The individual tracks range in style but are mostly unified by The Body's pervasive sense of despair and loathing, with the cacophonous fury of Full of Hell complementing it nicely. Light Penetrates, the first track, features noise mixed nicely with a good beat and ends in an atonal, arrhythmic instrumental from a very broken-sounding saxophone. Track 2, Earth Is A Cage, is the most similar to the material on the previous album. Waves of washed out, oscillating noise dominate and guitars and drums stab in at points in a wall of sound. It feels like a group accustomed to playing together, improvising and sharing space in a way that only seasoned musicians comfortable with their sounds and able to shift on a dime can. The next track, The King Laid Bare, is a great example of the mixing and sound tweaking I was referring to: drum parts alternate between channels with each beat, forming disorienting and fascinating patterns. Didn’t The Night End, track 4, is the tightest, most focused track on the album. It's industrial-inspired with some truly impressive sound layering- disaster sirens, drones, a ridiculously heavy programmed drum beat, and Full Of Hell's drums added on top form a heavy, hellish sound. It's not only a new sound for both bands but some of the most addictive industrial music I’ve heard in a long time.

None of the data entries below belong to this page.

Hartree–Fock orbitals in x2c-TZVPPall, with a frozen core, and without the empty natural orbitals that MP2 and HSE06 hardly fill. MP2 adds those orbitals and the step to x2c-QZVPPall with diffuse functions, without extrapolating. Whatever the cluster leaves out, such as most of a molecule's binding by dispersion, stays the hybrid's. As a test of the cut, the change from r²SCAN+rVV10 to HSE06-D3(BJ) in the barrier differs by 0.01 eV between cluster and slab, or 1% of that value. In six steps of deposition, ωB97M-V's values on a cluster lay a mean 0.07 eV (6%) from its values on the whole slab in our DFT code, mostly binding more, and 0.19 eV (25%) for one adsorption.", "zero_point_terms": "They are harmonic, from the vibrations of 12 atoms at and around the reacting bonds, with all the others held. DFT's are from central differences of 0.03 Å, which soften the turning of an X–H, so that a free H₂'s or HF's reads up to about 200i cm⁻¹. By an estimate on 1,800 cases, that moves a zero-point term by at most 0.02 eV (about 2% of a usual barrier), and a rate by over 0.3 decades in 4% of those with rates, and by 0.9 at most."}, "known_errors": ["Where 19 saddles from the same search were set against experiments, mostly for small molecules on silicon and metals, r²SCAN+rVV10's energy from the gas was off by 0.38 eV on average (76% of their mean size), and too low in 18. Against seven measured activation energies of eliminations from silanes, halodisilanes and germanes in the gas, r²SCAN+rVV10 with zero-point terms was off by 0.18 eV on average (8%), and missed our mark on the changes between like reactions (0.28 eV off, or about 100% of their mean size). On those molecules ωB97M-V (7%) and CCSD(T) (5%) met our marks. The highest step of one atom's removal didn't predict the measured activation energies of eight whole etches of Si and SiO₂, and missed our mark. Four of those, all by halogens or their atoms, had a stage for which no path to a stable product was found, and the other four were off by 1.0 eV on average (about 80%). These checks, and any counts of repeated searches, are from calculations in our DFT code, another code. The quickest 15 of 28 steps that were searched afresh in both codes had the same outcomes, and their r²SCAN+rVV10 barriers and other energies differed by a mean 0.012 eV (about 1%), and at most 0.04 eV. The other 13 are pending.", "In a random 32 steps with a whole barrier, a harder search from another seed moved that by a mean 0.02 eV (2%), and lowered no highest saddle by over 0.05 eV. Of eight with a partial or stray path, it lowered one by 1.05 eV (75% of those barriers' mean). Of 11 with no barrier, it gave a saddle in one. Of 127 steps that were searched with several choices of relay for the proton, which can't change the reaction energy, missed lower forms made that differ by over 0.1 eV (15% of its mean size) in seven, and by over 0.4 eV in two.", "Energies are electronic ones, extrapolated to no smearing, with no zero-point, thermal or entropy terms and no spin–orbit coupling. They hold for this slab and coverage, and the slab's size wasn't varied for this case."], "reacting_bonds": {"mechanism_searched": "The reacting 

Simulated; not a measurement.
{"formula": "ZrFeB4", "space_group": "Cmmm", "property": "Bader charges", "method": {"name": "r²SCAN, with Bader's analysis of the density", "program": "our DFT code", "known_error": "In our tests on over 100 crystals, our DFT code's and VASP's mean charges of an element differed by 0.01 e in the median, and by about 0.3 e at most, in perchlorates, where our DFT code's match a calculation with all the electrons."}, "notes": ["Sites are numbered by element in the order of the structure's list, and are given only where an element's atoms differ by 0.05 e or more.", "A Bader charge is not an oxidation state: in a salt it's usually smaller, and in an alloy it also counts how the atoms share the space.", "Our own script averages the atoms' charges, and gives any maximum of the density on a bond between two like atoms of a non-metal or metalloid to those atoms.", "Electrons between the atoms, as in an electride, count as an atom's unless the density has a maximum there.", "The remaining notes are on the crystal's structure and ground state.", "r²SCAN can give a metal moments that are too large, or that the real one lacks, and can choose the wrong order."], "structure": {"cell": {"a": 7.098, "b": 9.079, "c": 3.28}, "sites": [["Zr", "4i", 0, 0.1979, 0], ["Fe", "4g", 0.3228, 0, 0], ["B", "4h", 0.1225, 0, 0.5], ["B", "4j", 0, 0.4068, 0.5], ["B", "8q", 0.2236, 0.3421, 0.5]], "relaxed_in": "r²SCAN", "starting_structure": "a calculated one, made by putting other elements into a structure from the Materials Project or the Crystallography Open Database and relaxing it with the learned potential PET-OMat"}, "values": {"mean_charges_e": {"Zr": 1.87, "Fe": 0.44, "B": -0.58}, "charges_of_unlike_sites_e": {"B1": -0.64, "B2": -0.61, "B3": -0.53}, "mean_basin_volumes_Å3": {"Zr": 11.4, "Fe": 9.2, "B": 8.0}}, "ground_state": {"method": "r²SCAN", "program": "our DFT code", "energy_above_hull_meV_per_atom": 0, "magnetic_order": "antiferromagnetic"}, "run_times": {"this_property": ["Our DFT code, r²SCAN single point with Bader charges (24 atoms, 448 k-points, spin-polarised): 47 s on 16 vCPUs (AMD EPYC)."]}}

["O", 0.2758, 0.8182, 0.6909], ["Mg", 0.9136, 0.7609, 0.7514], ["O", 0.1774, 0.5022, 0.7593], ["La", 0.0591, 0.1945, 0.4276], ["O", 0.0188, 0.3307, 0.5827], ["O", 0.268, 0.9352, 0.2933], ["Mg", 0.1575, 0.6697, 0.7433], ["Mg", 0.9087, 0.7919, 0.4366], ["Mg", 0.6366, 0.7075, 0.7486], ["O", 0.7917, 0.9051, 0.5998], ["O", 0.9884, 0.8156, 0.5087], ["O", 0.009, 0.459, 0.4794], ["O", 0.9904, 0.8509, 0.3027], ["O", 0.9486, 0.5809, 0.7341], ["O", 0.3168, 0.102, 0.8161], ["O", 0.4327, 0.1661, 0.5421], ["Mg", 0.9187, 0.9526, 0.3387], ["La", 0.1354, 0.8864, 0.6463], ["La", 0.8027, 0.3681, 0.4115], ["La", 0.4145, 0.0101, 0.756], ["O", 0.5199, 0.1863, 0.2449], ["O", 0.1701, 0.8977, 0.9003], ["O", 0.9781, 0.6327, 0.6224], ["La", 0.0832, 0.9921, 0.8276], ["O", 0.4666, 0.7288, 0.5758], ["La", 0.7937, 0.4142, 0.8011], ["O", 0.58, 0.8149, 0.8833], ["O", 0.144, 0.399, 0.2529], ["O", 0.6295, 0.4161, 0.6486], ["O", 0.2358, 0.7769, 0.5117], ["La", 0.4568, 0.3047, 0.3698], ["Mg", 0.5796, 0.1553, 0.5022], ["H", 0.0958, 0.4086, 0.2227], ["H", 0.8019, 0.4404, 0.1971], ["H", 0.6078, 0.4733, 0.2214], ["H", 0.0282, 0.6678, 0.1988], ["H", 0.5765, 0.8472, 0.9185], ["H", 0.9408, 0.9881, 0.9285], ["H", 0.0435, 0.4783, 0.8961], ["H", 0.2698, 0.9597, 0.8973]]}, "definitions": "The barrier for holes is the channel's valence edge less the insulator's, and that for electrons is the insulator's conduction edge less the channel's. By our own rule, the glass's valence edge passes over one filled level for every 20 anions, which in oxides usually puts it 0.2 to 0.7 eV under the highest, and with nitrogen can put it further. Its conduction edge passes over up to as many empty levels that are spread over fewer than ten atoms.", "run_times": ["r²SCAN and HSE06 on the channel in our DFT code, 2 runs (3 to 12 atoms): 8 to 30 s each on 16 vCPUs (AMD EPYC, Intel Xeon).", "melt, quench and vibrations of the glass with PET-MAD, 6 runs (110 atoms): 2,169 to 2,348 s each on 4 vCPUs (AMD EPYC).", "r²SCAN relaxation of the glass in our DFT code, 6 runs (110 atoms): 108 to 551 s each on 16 vCPUs (AMD EPYC).", "levels of the glass in our DFT code, once with HSE06 and twice with dielectric-dependent PBE0, 6 runs (110 atoms): 311 to 497 s each on 16 vCPUs (AMD EPYC).", "melt and quench of the film with PET-MAD, 16 runs (133 atoms): 768 to 2,721 s each on 4 vCPUs (AMD EPYC, Intel Xeon).", "relaxation of the sheet on the film with PET-MAD and D3, 16 runs (169 atoms): 259 to 857 s each on 4 vCPUs (AMD EPYC, Intel Xeon).", "r²SCAN+rVV10 relaxation of the stack in our DFT code, 16 runs (169 atoms): 80 to 221 s each on 16 vCPUs (AMD EPYC, Intel Xeon)."]}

Side B begins with my least favorite track, Our Love Conducted With Shields Aloft. A desolate, washed out track covered in static, with the vocals chopped and muted in ways that make them hard to latch on to. It's kept somewhat interesting by virtuosic jazz-style drumming on top of the track, adding more energy to an otherwise stripped down, noise-laden ensemble. Master’s Story is poppy, with a beat that sounds like a club track. The beat is straight up addictive, yet mixes this with heavy sludge-doom guitars and a hard industrial edge, and ending in harsh electronic noise. I love this track. I could listen to a whole album of this type of music.

The last two tracks feel like companions to one another. Farewell, Man is built on a heavy drone, enormous drums, and crushing reverb. Finally, the closer I Did Not Want To Love You So builds on Farewell, Man's juggernaut pace to form what does indeed sound like an ascent up a mountain: a journey full of pain and adversity, a commitment to pushing past suffering with the knowledge that only more of the same will follow. As it reaches the peak it ends abruptly, leaving a feeling of uncertainty. It doesn’t feel like a proper ending, more like an anticlimax. This much agony and hatred, while sometimes laced with catharsis, does not end tidily or pleasurably.

While I enjoy the album, there are a few things keeping me from loving it unreservedly. It feels incohesive. Light Penetrates (track 1) and Our Love Conducted With Shields Aloft (track 5) hold it back, with the noise elements (and that damn saxophone, which feels out of place if only because it only appears once on the album) feeling too dominant and Full Of Hell’s instrumentation feeling too absent. Not only that, but these tracks come at crucial points: the openings of both sides of the album, where they should establish a tone but instead feel like outliers. It’s just enough to drag it down from the heights it could have achieved. Overall, though, Ascending A Mountain Of Heavy Light is still impressive. Check it out.